The “not your grandparents’ church” churches have proven themselves incredibly weak and fatally flawed. As Christians grapple with the fallout from the empty claims of the attractional model of church, it becomes clear: churches without grandparents are just as sick as churches with only grandparents.
What I was thinking about, though, in the middle of the night, was what exactly is wrong with The Book of Longings. It’s not that it’s a novel with Jesus as one of the characters. It’s not even that Jesus got married. I’m not that theologically prudish that I can’t read the imaginative efforts of others without wringing my hands or fainting. Sure, what if Jesus were married, and what if his wife’s name was Ana? That could have been a good novel, and I think if someone from past ages had written it, it might have been interesting. But this wasn’t. And I’ve been trying to figure out why. In the small hours, the answer was vouchsafed unto me by means of more internet scrolling.
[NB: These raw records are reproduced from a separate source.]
Estimated by a model fitted to DFT

CuPd (110) on Al-ended Nb2AlC (0001) by ML-predicted r2SCAN+rVV10 (remark: this method has passed no lab check, and failed one on pairs that react) → ideal work of separation 4.25 J m⁻²
cubic NiMnSb (110)/L12 VIr3 (100) by ML-predicted r2SCAN+rVV10 → ideal work of separation 4.06 J m⁻²
CsCl-type NdHg (111)/monoclinic Y2MoO6 (110) by ML-predicted r2SCAN+rVV10 (remark: this method failed a lab check: work of separation) → ideal work of separation 1.88 J m⁻²
half-Heusler LiAlGe (110)/hexagonal BaAgSb (10-10) by ML-predicted r2SCAN+rVV10 → ideal work of separation 0.78 J m⁻²
Mo (110) on Ta-ended tungsten carbide-type TaN (0001) by ML-predicted r2SCAN+rVV10 (remark: this method has passed no lab check, and failed one on pairs that react) → ideal work of separation 6.48 J m⁻²
tetragonal TiAlN2 (001) [rock salt (100)]/orthorhombic BaAg2 (011) by ML-predicted r2SCAN+rVV10 → ideal work of separation 1.08 J m⁻²
L21 Co2FeAl (110)/hexagonal SrAg5 (0001) by ML-predicted r2SCAN+rVV10 → ideal work of separation 2.53 J m⁻²
P63/mmc Hf(10-10) on P6/mmm LaZn5(11-21) by ML-predicted r2SCAN+rVV10 → ideal work of separation 3.11 J m⁻²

Calculated results with some random noise added

According to approximate HSE06, Lu at a site normally held by Hf next to an empty O lattice site in monoclinic HfO2 has a transition level for -1/-2 relative to the VBM of 5.55 eV.
At the approximate HSE06 level, substitutional Al on the Si sublattice next to C replacing a Si atom in beta-Si3N4 [P63/m] shows an energy of the -2/-3 transition above the valence band top of 4.79 eV.
At the approximate HSE06 level, F on O's site next to a vacancy of O in θ-Al2O3 shows a thermodynamic charge transition level (0/-1) from the valence band of 6.27 eV.
According to approximate HSE06, a vacancy left by a missing C atom paired with O on the C sublattice at nearest-neighbour distance in diamond has a ε(+1/0) − E_V of 1.78 eV.
At the approximate HSE06 level, substitutional phosphorus on the silicon sublattice paired with a hydrogen atom at an interstitial site in HfSiO4 [I41/amd] shows a transition level above valence band (+2/0) of 4.49 eV.
At the approximate HSE06 level, C at a B site beside a Be atom occupying a B site in cubic BN shows a position of the 0/-2 level above the VBM of 5.67 eV.
According to approximate HSE06, substitutional carbon on the oxygen sublattice paired with a fluorine atom occupying an oxygen site in HfZrO4 [Pc] (an ordered alloy) has a transition level above valence band (+3/+1) of 2.73 eV.
According to approximate HSE06, the S-on-Si substitution and S substituting for Si side by side in diamond cubic Si [Fd-3m] has a transition level above valence band (+1/0) of 1.06 eV.
According to approximate HSE06, a complex of a F_O substitution and the lanthanum vacancy in rhombohedral LaAlO3 has a position of the +2/+1 level above the VBM of -0.04 eV.
According to approximate HSE06, a complex of a C_O substitution and Cl at an O site in baddeleyite (ZrO2) (remark: a level of C_O–Cl_O may be missing) has a +4/+3 level relative to the VBM of 2.39 eV.
At the approximate HSE06 level, the nearest-neighbour pair of the B-on-Ga substitution and an empty Ga lattice site in zinc-blende GaAs (remark: B_Ga–v_Ga can rearrange into a lower defect) shows a E(-1/-2) − E_VBM of 0.68 eV.
At the approximate hybrid DFT (HSE06) level, fluorine substituting for carbon neighboring vanadium substituting for silicon in 4H-SiC (remark: F_C–vanadium_Si(+4) may not be converged) shows a (3+/4+) defect level above the top of the valence band of 0.05 eV.
At the approximate HSE06 level, a Ca atom occupying an Al site in wurtzite AlN [P63mc] shows a ε(0/-1) − E_V of 1.78 eV.
According to approximate HSE06, the Al_In-Mg_In complex in bixbyite In2O3 (remark: the host may rearrange around Al_In–Mg_In(+1); the host may rearrange around Al_In–Mg_In(+2)) has a location of ε(+2/+1) above the valence band edge of 0.75 eV.
According to approximate HSE06, a single Cl atom replacing O immediately neighbouring the Be_Ga substitutional defect in β-Ga2O3 has a transition level for +1/0 relative to the VBM of -0.03 eV.
At the approximate HSE06 level, Sc on Ce's site next to a vacancy of O in ceria (CeO2) [Fm-3m] (remark: a lower state of Sc_Ce–v_O(0) may be missing) shows a ε(+1/0) − E_V of 2.7 eV.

It’s that the Book of Longings is propaganda, not art, and it’s the same genre of propaganda as the Left Behind series. It is just exactly the kind of religious propaganda that Americans peculiarly seem to love. Americans love the cult of youth, the cult of celebrity, and now, as we discover from The Book of Longings, the cult of the self. They love easy, fun stories without too much character development, and certainly no dark nights of the soul. They love the eschaton without the valley of the shadow of death. I’ve read about this somewhere, I can’t remember where. Something about Thomas Kincaid.
It’s not that all religious expression is propaganda, any more than all politics. But some religious expression is–some church services are lots more propaganda than worship, especially ones with no grandparents–and books, and “art,” and movies, oh my goodness the movies. It’s where you are afraid that all the people sitting in the pew or the theater aren’t going to “get it.” You have to package up the bits of truth you want them to have and shovel it down their poor throats. You don’t want them to question what you’re saying. You want them to keep paying their money and keep coming to get your product. You want them to accept your vision of the world because you know best.
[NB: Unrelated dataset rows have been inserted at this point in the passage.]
Approximate values: calculated results with some random noise added.

Estimated dopant energy on the In sublattice deep inside InP, relative to the primary interface site for Cd in place of Ga or In at the interface of In0.5Ga0.5As on InP(001) (1.43×10¹⁴ per cm²) (approximate HSE06 hybrid DFT): 0.31 eV.
We consider Pb in place of Ge or Si at the interface of Si0.5Ge0.5 on Si(111) (1.95×10¹⁴ per cm²) (remark: the alloy is an ordered stand-in), for which the approximate r2SCAN meta-GGA dopant energy on the Ge sublattice deep inside Si0.5Ge0.5, relative to the primary interface site is 0.05 eV.
Note on Na_i at the Ge/Si(110) heterointerface (1.59×10¹⁴ cm⁻²): E(interstitial in Ge interior) − E(main interface site) with approximate r2SCAN meta-GGA is 0.0 eV.
If you need the site energy when replacing silicon in the second atomic layer of Si0.5Ge0.5, with the main interface site taken as zero for substitutional Al on Ge or Si sites at the Si0.5Ge0.5/Si(001) interface (1.69×10¹⁴ cm⁻²) (remark: the alloy is an ordered stand-in), approximate r2SCAN meta-GGA gives about 0.0 eV.
For antimony substituted for arsenic at the interface of In0.25Ga0.75As grown on GaAs(001) (1.56×10¹⁴ cm⁻²), the energy on the As site in the first atomic layer of In0.25Ga0.75As relative to the main interface site at the approximate r2SCAN meta-GGA level of theory is 0.04 eV.
Within the approximate r2SCAN meta-GGA approximation, the E(interstitial in Si interior) − E(main interface site) for N replacing Ge or Si at the interface between Ge and the Si(110) substrate (1.59×10¹⁴ cm⁻²) (remark: another sort of site lies lower) takes the value -0.26 eV.
When Cu_i at the Ge/Si(111) heterointerface (1.95×10¹⁴ cm⁻²) (remark: another sort of site lies lower) is treated with approximate r2SCAN meta-GGA, the E(interstitial in Ge interior) − E(main interface site) is about 0.61 eV.
The value we adopt for the approximate HSE06 hybrid DFT dopant energy on the Ga sublattice deep inside GaN, relative to the primary interface site of a substitutional In impurity (Al or Ga site) at the AlN/GaN(0001) interface (2.85×10¹⁴ cm⁻²) is 0.2 eV.
Going by approximate r2SCAN meta-GGA, the site energy when replacing silicon in the second atomic layer of Si0.5Ge0.5, with the main interface site taken as zero for substitutional Be on Ge or Si sites at the Si0.5Ge0.5/Si(001) interface (1.69×10¹⁴ cm⁻²) (remark: the alloy is an ordered stand-in) should be -0.02 eV.
For C in place of Ge or Si at the interface of Si0.5Ge0.5 on Si(110) (1.19×10¹⁴ per cm²) (remark: the alloy is an ordered stand-in), we find the approximate HSE06 hybrid DFT site energy when replacing a host atom in the second silicon atomic layer, with the main interface site taken as zero to be 0.06 eV.
Estimated energy with respect to the main interfacial site when substituting for phosphorus in the fourth atomic layer of InP for a substitutional Sb impurity (As or P site) at the In0.5Al0.5As/InP(001) interface (1.43×10¹⁴ cm⁻²) (approximate r2SCAN meta-GGA): 0.02 eV.
Note on a substitutional Sc impurity (Al or In site) at the In0.5Al0.5As/InP(001) interface (1.43×10¹⁴ cm⁻²): dopant energy on the Al sublattice deep inside In0.5Al0.5As, relative to the primary interface site with approximate r2SCAN meta-GGA is 0.2 eV.
Result for Be replacing Ge or Si at the interface between Ge and the Si(111) substrate (1.95×10¹⁴ cm⁻²), approximate r2SCAN meta-GGA level, energy on the substitutional site in the first atomic layer of Si relative to the main interface site: 0.63 eV.
The table lists the approximate HSE06 hybrid DFT interstitial site energy at the interface, referenced to the main interface site for Cu as an interstitial at the interface of Ge on Si(110) (1.59×10¹⁴ per cm²) (remark: another sort of site lies lower) as 0.0 eV.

The new cult of the self is so easy, so “if you think of life this way you won’t have any real problems.” It’s not only boring, it’s not true. And so it has to be wrapped up in a veneer of manufactured conflict, of struggle that’s not really a struggle because it’s the thing that everyone wants anyway.
What I find so ironic is that the people who love The Book of Longings of course would sneer at and hate The Left Behind books, or Fireproof. They are much more clever than that foolishness. Except that the book–but more, the religious propaganda driving all these kinds of books–is just as bad. It is no more art than a Thomas Kincaid painting.